Things I had to fix along the way:

  • We use Amelia Holcomb’s biomass recovery project to back a bunch of our work, and I probably used it as a more general library than it was ever intended, and that caused some issues whereby to download elevation data you needed to specify the location of download cookies for GEDI data. Totally reasonable in the original context, but less good when you’re just trying to download random other datasets. There was one issue whereby if you install the project in a system context it’ll fail also due to expecting to be run from it’s own folder where it could create directories, which I did make a fix for. I say, this is because we’re taking code designed for one particular use case and changing it to be more general and just finding some edge cases there, so it’s on us to fix these as we find them.
  • My container abstraction layer, fsark, didn’t let you specify environmental variables from the outside, which was the workaround for the above, so I added that, which is a useful general improvement to fsark.
  • In addition, fsark didn’t support network access. Mostly this is because I’d not added support for it, but in general I see this as a feature, as longer term I’d like to force downloads through a proxy to make provenance easier to track. Still, to unblock Abby I tweaked fsark on how obuilder works to support downloading for now (hat tip to Patrick Ferris for pointing me at how obuilder does things).

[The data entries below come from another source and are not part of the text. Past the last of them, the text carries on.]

Machine-learning estimates, not calculations

BN (F-43m), C on N's site next to interstitial K by surrogate HSE06 => association energy (neutral defects, positive means attraction) 5.83 eV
Surrogate-model predictions

alpha-Al2O3, nearest-neighbor pair of Ti substituting for Al and an As atom occupying an O site
functional: ML-estimated HSE06
complex binding energy for total charge -1: 0.52 eV

monoclinic HfO2, 1NN complex of the Na_i defect with the C-on-Hf substitution
functional: ML-predicted HSE06
Fermi-level-dependent binding energy at the conduction band's bottom: 2.58 eV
Machine-learning estimates, not calculations

We ran ML-estimated r2SCAN on Cl substituting O and migrating via a O vacancy in the +3 charge state in ZrO2 in P42/nmc (tetragonal) and found that its activation energy for migration is 1.37 eV.
We ran estimated r2SCAN on Te atom at an interstitial site carrying total charge +2 in La2O3 (hexagonal) and found that its migration barrier is 1.13 eV.
We ran ML-estimated r2SCAN on S_int with charge 0 in α-Al2O3 and found that its rate-limiting migration barrier is 1.47 eV.
When interstitially diffusing Co carrying total charge +2 in SiC in F-43m (3C) is calculated with estimated r2SCAN, the migration barrier is 2.39 eV.
We ran ML-predicted r2SCAN on the interstitial Ta atom [+5] in GaP in F-43m (zinc-blende) and found that its migration barrier is 2.49 eV.
When mobile interstitial Mn [+1] in MgO (rock-salt) is calculated with surrogate r2SCAN, the activation energy for migration is 0.4 eV.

Whilst this took time to get through, it was all useful progress in making the TMFEMI pipeline more robust in being used by others outside the original development team, so it was good to see happen.

This week

  • TMFEMI - Deal with any issues that Abby encounters.
  • LIFE - Add a link to download the raw data, and get that data into the data container image
  • Shark - I need to pull together some thoughts on how fsark, pyshark and Anil's latest ideas fit together as an end-to-end provenance solution.

Interesting links

  • I’m about half way through a podcast on Fixing the messy voluntary carbon market on how carbon markets might be made better, and am thus far enjoying it. Kinda wish it had existed when I started - certainly Catalyst podcast is now on my regular listening playlist.